**EXERCISE GOAL:** The data below must be repeated exactly. Leave nothing out.

**STORED DATA:**
= Beginning of Section =

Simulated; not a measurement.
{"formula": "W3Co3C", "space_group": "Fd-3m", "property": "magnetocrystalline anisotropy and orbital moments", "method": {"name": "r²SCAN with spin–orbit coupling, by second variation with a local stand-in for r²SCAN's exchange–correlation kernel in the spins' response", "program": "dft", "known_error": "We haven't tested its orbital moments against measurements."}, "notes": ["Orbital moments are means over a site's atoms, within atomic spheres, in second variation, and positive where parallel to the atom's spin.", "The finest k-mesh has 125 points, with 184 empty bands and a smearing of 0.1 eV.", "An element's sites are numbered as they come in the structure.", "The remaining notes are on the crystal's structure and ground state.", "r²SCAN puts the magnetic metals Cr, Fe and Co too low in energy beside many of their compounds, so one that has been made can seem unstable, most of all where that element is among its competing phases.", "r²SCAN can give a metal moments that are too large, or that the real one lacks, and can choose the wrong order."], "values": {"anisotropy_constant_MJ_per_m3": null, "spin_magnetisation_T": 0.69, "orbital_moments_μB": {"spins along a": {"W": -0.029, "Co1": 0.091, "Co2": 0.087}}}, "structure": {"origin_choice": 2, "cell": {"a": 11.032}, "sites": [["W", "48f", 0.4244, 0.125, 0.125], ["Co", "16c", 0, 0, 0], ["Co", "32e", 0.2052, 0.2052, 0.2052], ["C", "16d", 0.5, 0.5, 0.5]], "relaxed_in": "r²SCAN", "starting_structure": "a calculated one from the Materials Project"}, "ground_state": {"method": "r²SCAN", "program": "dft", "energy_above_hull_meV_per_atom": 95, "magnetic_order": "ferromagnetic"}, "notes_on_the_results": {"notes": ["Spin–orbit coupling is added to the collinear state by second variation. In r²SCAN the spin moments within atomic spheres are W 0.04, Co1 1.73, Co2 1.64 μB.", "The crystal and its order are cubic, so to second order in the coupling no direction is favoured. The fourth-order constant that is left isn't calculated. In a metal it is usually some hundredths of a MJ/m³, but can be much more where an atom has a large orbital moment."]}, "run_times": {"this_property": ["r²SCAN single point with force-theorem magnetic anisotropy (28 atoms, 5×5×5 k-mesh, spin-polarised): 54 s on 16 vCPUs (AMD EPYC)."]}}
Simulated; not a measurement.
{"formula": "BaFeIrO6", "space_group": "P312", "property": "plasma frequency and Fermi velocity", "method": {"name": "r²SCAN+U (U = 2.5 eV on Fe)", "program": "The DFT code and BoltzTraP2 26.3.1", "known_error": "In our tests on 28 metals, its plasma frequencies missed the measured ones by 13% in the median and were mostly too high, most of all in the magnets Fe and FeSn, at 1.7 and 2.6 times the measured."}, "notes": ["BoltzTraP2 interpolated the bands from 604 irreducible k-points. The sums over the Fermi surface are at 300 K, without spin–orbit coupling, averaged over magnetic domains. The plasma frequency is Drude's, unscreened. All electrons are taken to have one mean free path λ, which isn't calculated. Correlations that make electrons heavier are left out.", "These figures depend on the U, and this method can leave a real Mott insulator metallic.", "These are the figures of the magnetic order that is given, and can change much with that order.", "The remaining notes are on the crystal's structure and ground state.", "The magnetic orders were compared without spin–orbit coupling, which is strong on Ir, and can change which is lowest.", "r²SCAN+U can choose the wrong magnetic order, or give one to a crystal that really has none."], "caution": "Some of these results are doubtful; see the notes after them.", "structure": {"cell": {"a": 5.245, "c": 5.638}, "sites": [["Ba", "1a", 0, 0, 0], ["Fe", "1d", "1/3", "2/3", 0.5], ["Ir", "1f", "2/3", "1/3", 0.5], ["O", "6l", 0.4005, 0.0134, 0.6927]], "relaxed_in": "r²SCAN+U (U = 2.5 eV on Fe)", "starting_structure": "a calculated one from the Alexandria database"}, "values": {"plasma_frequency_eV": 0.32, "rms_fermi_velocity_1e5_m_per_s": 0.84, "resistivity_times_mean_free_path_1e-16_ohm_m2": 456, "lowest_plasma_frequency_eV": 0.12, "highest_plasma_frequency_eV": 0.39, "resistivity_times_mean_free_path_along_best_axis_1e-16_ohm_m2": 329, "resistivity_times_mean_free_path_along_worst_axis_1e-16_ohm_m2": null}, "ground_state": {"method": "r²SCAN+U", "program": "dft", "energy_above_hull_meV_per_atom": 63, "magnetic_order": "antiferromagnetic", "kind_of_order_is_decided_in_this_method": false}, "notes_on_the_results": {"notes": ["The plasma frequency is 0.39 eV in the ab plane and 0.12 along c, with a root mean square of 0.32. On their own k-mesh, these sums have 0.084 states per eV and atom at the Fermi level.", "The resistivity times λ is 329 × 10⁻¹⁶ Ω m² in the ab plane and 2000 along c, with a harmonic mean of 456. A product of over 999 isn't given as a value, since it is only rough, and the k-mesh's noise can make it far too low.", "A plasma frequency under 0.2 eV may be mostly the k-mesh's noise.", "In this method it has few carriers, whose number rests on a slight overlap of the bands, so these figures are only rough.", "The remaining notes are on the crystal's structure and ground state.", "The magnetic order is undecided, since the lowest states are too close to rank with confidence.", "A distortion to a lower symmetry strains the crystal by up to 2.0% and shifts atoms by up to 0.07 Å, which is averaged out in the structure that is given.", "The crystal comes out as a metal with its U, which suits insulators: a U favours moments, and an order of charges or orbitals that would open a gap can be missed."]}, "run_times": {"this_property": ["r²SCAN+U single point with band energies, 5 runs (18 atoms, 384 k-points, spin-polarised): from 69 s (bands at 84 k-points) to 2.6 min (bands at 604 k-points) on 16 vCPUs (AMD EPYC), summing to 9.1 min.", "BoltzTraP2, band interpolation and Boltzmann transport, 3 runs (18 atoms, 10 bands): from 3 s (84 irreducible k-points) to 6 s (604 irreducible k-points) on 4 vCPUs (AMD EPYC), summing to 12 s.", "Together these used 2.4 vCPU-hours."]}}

= End of Section =

**ANSWER BOX:**
Simulated; not a measurement.
{"formula": "W3Co3C", "space_group": "Fd-3m", "property": "magnetocrystalline anisotropy and orbital moments", "method": {"name": "r²SCAN with spin–orbit coupling, by second variation with a local stand-in for r²SCAN's exchange–correlation kernel in the spins' response", "program": "dft", "known_error": "We haven't tested its orbital moments against measurements."}, "notes": ["Orbital moments are means over a site's atoms, within atomic spheres, in second variation, and positive where parallel to the atom's spin.", "The finest k-mesh has 125 points, with 184 empty bands and a smearing of 0.1 eV.", "An element's sites are numbered as they come in the structure.", "The remaining notes are on the crystal's structure and ground state.", "r²SCAN puts the magnetic metals Cr, Fe and Co too low in energy beside many of their compounds, so one that has been made can seem unstable, most of all where that element is among its competing phases.", "r²SCAN can give a metal moments that are too large, or that the real one lacks, and can choose the wrong order."], "values": {"anisotropy_constant_MJ_per_m3": null, "spin_magnetisation_T": 0.69, "orbital_moments_μB": {"spins along a": {"W": -0.029, "Co1": 0.091, "Co2": 0.087}}}, "structure": {"origin_choice": 2, "cell": {"a": 11.032}, "sites": [["W", "48f", 0.4244, 0.125, 0.125], ["Co", "16c", 0, 0, 0], ["Co", "32e", 0.2052, 0.2052, 0.2052], ["C", "16d", 0.5, 0.5, 0.5]], "relaxed_in": "r²SCAN", "starting_structure": "a calculated one from the Materials Project"}, "ground_state": {"method": "r²SCAN", "program": "dft", "energy_above_hull_meV_per_atom": 95, "magnetic_order": "ferromagnetic"}, "notes_on_the_results": {"notes": ["Spin–orbit coupling is added to the collinear state by second variation. In r²SCAN the spin moments within atomic spheres are W 0.04, Co1 1.73, Co2 1.64 μB.", "The crystal and its order are cubic, so to second order in the coupling no direction is favoured. The fourth-order constant that is left isn't calculated. In a metal it is usually some hundredths of a MJ/m³, but can be much more where an atom has a large orbital moment."]}, "run_times": {"this_property": ["r²SCAN single point with force-theorem magnetic anisotropy (28 atoms, 5×5×5 k-mesh, spin-polarised): 54 s on 16 vCPUs (AMD EPYC)."]}}
Simulated; not a measurement.
{"formula": "BaFeIrO6", "space_group": "P312", "property": "plasma frequency and Fermi velocity", "method": {"name": "r²SCAN+U (U = 2.5 eV on Fe)", "program": "The DFT code and BoltzTraP2 26.3.1", "known_error": "In our tests on 28 metals, its plasma frequencies missed the measured ones by 13% in the median and were mostly too high, most of all in the magnets Fe and FeSn, at 1.7 and 2.6 times the measured."}, "notes": ["BoltzTraP2 interpolated the bands from 604 irreducible k-points. The sums over the Fermi surface are at 300 K, without spin–orbit coupling, averaged over magnetic domains. The plasma frequency is Drude's, unscreened. All electrons are taken to have one mean free path λ, which isn't calculated. Correlations that make electrons heavier are left out.", "These figures depend on the U, and this method can leave a real Mott insulator metallic.", "These are the figures of the magnetic order that is given, and can change much with that order.", "The remaining notes are on the crystal's structure and ground state.", "The magnetic orders were compared without spin–orbit coupling, which is strong on Ir, and can change which is lowest.", "r²SCAN+U can choose the wrong magnetic order, or give one to a crystal that really has none."], "caution": "Some of these results are doubtful; see the notes after them.", "structure": {"cell": {"a": 5.245, "c": 5.638}, "sites": [["Ba", "1a", 0, 0, 0], ["Fe", "1d", "1/3", "2/3", 0.5], ["Ir", "1f", "2/3", "1/3", 0.5], ["O", "6l", 0.4005, 0.0134, 0.6927]], "relaxed_in": "r²SCAN+U (U = 2.5 eV on Fe)", "starting_structure": "a calculated one from the Alexandria database"}, "values": {"plasma_frequency_eV": 0.32, "rms_fermi_velocity_1e5_m_per_s": 0.84, "resistivity_times_mean_free_path_1e-16_ohm_m2": 456, "lowest_plasma_frequency_eV": 0.12, "highest_plasma_frequency_eV": 0.39, "resistivity_times_mean_free_path_along_best_axis_1e-16_ohm_m2": 329, "resistivity_times_mean_free_path_along_worst_axis_1e-16_ohm_m2": null}, "ground_state": {"method": "r²SCAN+U", "program": "dft", "energy_above_hull_meV_per_atom": 63, "magnetic_order": "antiferromagnetic", "kind_of_order_is_decided_in_this_method": false}, "notes_on_the_results": {"notes": ["The plasma frequency is 0.39 eV in the ab plane and 0.12 along c, with a root mean square of 0.32. On their own k-mesh, these sums have 0.084 states per eV and atom at the Fermi level.", "The resistivity times λ is 329 × 10⁻¹⁶ Ω m² in the ab plane and 2000 along c, with a harmonic mean of 456. A product of over 999 isn't given as a value, since it is only rough, and the k-mesh's noise can make it far too low.", "A plasma frequency under 0.2 eV may be mostly the k-mesh's noise.", "In this method it has few carriers, whose number rests on a slight overlap of the bands, so these figures are only rough.", "The remaining notes are on the crystal's structure and ground state.", "The magnetic order is undecided, since the lowest states are too close to rank with confidence.", "A distortion to a lower symmetry strains the crystal by up to 2.0% and shifts atoms by up to 0.07 Å, which is averaged out in the structure that is given.", "The crystal comes out as a metal with its U, which suits insulators: a U favours moments, and an order of charges or orbitals that would open a gap can be missed."]}, "run_times": {"this_property": ["r²SCAN+U single point with band energies, 5 runs (18 atoms, 384 k-points, spin-polarised): from 69 s (bands at 84 k-points) to 2.6 min (bands at 604 k-points) on 16 vCPUs (AMD EPYC), summing to 9.1 min.", "BoltzTraP2, band interpolation and Boltzmann transport, 3 runs (18 atoms, 10 bands): from 3 s (84 irreducible k-points) to 6 s (604 irreducible k-points) on 4 vCPUs (AMD EPYC), summing to 12 s.", "Together these used 2.4 vCPU-hours."]}}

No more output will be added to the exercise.